Supplied passage:
Uploaded: Sat, 2021-08-28 19:14
Description: Please solve RD Sharma Class 12 Chapter 20 Areas of Bounded Regions Exercise 20.3 Question 46 Maths textbook solution.

Please solve RD Sharma Class 12 Chapter 20 Areas of Bounded Regions Exercise 20.3 Question 46 Maths textbook solution.

Answers (1)

Answer:

$\frac{1}{2}$ .sq. Units.

Hints:

Use concept.

Given:

The curves $y=\left | x-1 \right |$ and $y=-\left | x-1 \right |+1$

Solution:

To find area enclosed by

$\begin{aligned} &y=|x-1| \\ &\Rightarrow y=\left\{\begin{array}{l} -(x-1), \text { if } x-1<0 \\ (x-1), \text { if } x-1 \geq 0 \end{array}\right. \end{aligned}$

$\begin{aligned} &\Rightarrow y=\left\{\begin{array}{l} 1-x, \text { if } x<1 \\ x-1, \text { if } x \geq 1 \end{array}\right. \\ &\text { And } y=-|x-1|+1 \\ &\Rightarrow y=\left\{\begin{array}{l} +(x-1)+1, \text { if } x-1<0 \\ -(x-1)+1, \text { if } x-1 \geq 0 \end{array}\right. \\ &y=\left\{\begin{array}{lr} x, \quad \text { if } x<1 \\ -x+2, \text { if } x \geq 1 \end{array}\right. \end{aligned}$

A rough sketch of equation of lines (1),(2),(3),(4) is given as:

Shaded region is the required area.

What to work on:
**a.** Use the text on areas of bounded regions to answer these questions, marking your answers in the same way.
(i) On what date and at what time was it uploaded?
(ii) What area is stated under "Answer:"?
(iii) What is the shaded region said to be?
**b.** List, in order, every line in the text on areas of bounded regions that consists of a single word followed by a colon.

Dataset:
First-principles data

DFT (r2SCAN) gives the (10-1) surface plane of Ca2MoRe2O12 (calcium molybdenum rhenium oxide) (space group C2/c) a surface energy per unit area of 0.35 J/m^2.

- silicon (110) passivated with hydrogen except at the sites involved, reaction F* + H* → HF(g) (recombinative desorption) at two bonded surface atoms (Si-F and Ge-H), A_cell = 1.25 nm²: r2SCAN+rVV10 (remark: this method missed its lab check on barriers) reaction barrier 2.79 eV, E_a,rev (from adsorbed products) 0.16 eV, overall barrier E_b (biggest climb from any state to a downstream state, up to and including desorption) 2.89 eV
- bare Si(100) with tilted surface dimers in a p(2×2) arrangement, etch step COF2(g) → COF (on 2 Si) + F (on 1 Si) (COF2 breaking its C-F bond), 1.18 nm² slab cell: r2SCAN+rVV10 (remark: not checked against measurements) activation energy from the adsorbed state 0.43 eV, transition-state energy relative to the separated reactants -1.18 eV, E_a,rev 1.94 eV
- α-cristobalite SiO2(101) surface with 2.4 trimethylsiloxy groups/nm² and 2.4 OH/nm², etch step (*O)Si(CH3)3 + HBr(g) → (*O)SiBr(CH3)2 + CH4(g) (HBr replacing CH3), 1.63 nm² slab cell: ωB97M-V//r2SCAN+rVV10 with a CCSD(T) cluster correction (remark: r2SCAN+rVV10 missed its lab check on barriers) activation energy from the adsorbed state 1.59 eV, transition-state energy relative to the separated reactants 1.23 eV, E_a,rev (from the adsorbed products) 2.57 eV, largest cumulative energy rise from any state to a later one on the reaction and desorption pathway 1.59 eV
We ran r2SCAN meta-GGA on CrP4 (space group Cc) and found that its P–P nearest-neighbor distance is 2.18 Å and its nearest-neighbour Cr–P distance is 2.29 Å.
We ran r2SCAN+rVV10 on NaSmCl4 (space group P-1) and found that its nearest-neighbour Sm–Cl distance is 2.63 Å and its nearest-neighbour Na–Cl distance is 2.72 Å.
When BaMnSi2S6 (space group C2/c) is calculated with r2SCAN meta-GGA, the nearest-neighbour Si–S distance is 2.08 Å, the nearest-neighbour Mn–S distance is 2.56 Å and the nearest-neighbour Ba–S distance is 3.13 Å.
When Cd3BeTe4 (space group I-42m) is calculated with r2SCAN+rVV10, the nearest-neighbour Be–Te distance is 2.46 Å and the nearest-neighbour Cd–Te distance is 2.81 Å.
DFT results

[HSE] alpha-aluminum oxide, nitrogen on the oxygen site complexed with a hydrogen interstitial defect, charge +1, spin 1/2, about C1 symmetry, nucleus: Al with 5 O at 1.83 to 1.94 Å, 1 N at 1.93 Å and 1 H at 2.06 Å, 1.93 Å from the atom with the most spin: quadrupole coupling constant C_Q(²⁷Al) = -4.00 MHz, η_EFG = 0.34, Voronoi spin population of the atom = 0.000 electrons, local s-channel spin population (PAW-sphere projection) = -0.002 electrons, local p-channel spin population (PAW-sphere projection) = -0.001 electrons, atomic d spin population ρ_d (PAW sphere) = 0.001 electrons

Answers for this exercise:
**a.**
(i) It was uploaded on Saturday, 2021-08-28, at 19:14.
(ii) The stated area is $\frac{1}{2}$ sq. units.
(iii) The shaded region is said to be the required area.

**b.**
- Answer:
- Hints:
- Given:
- Solution: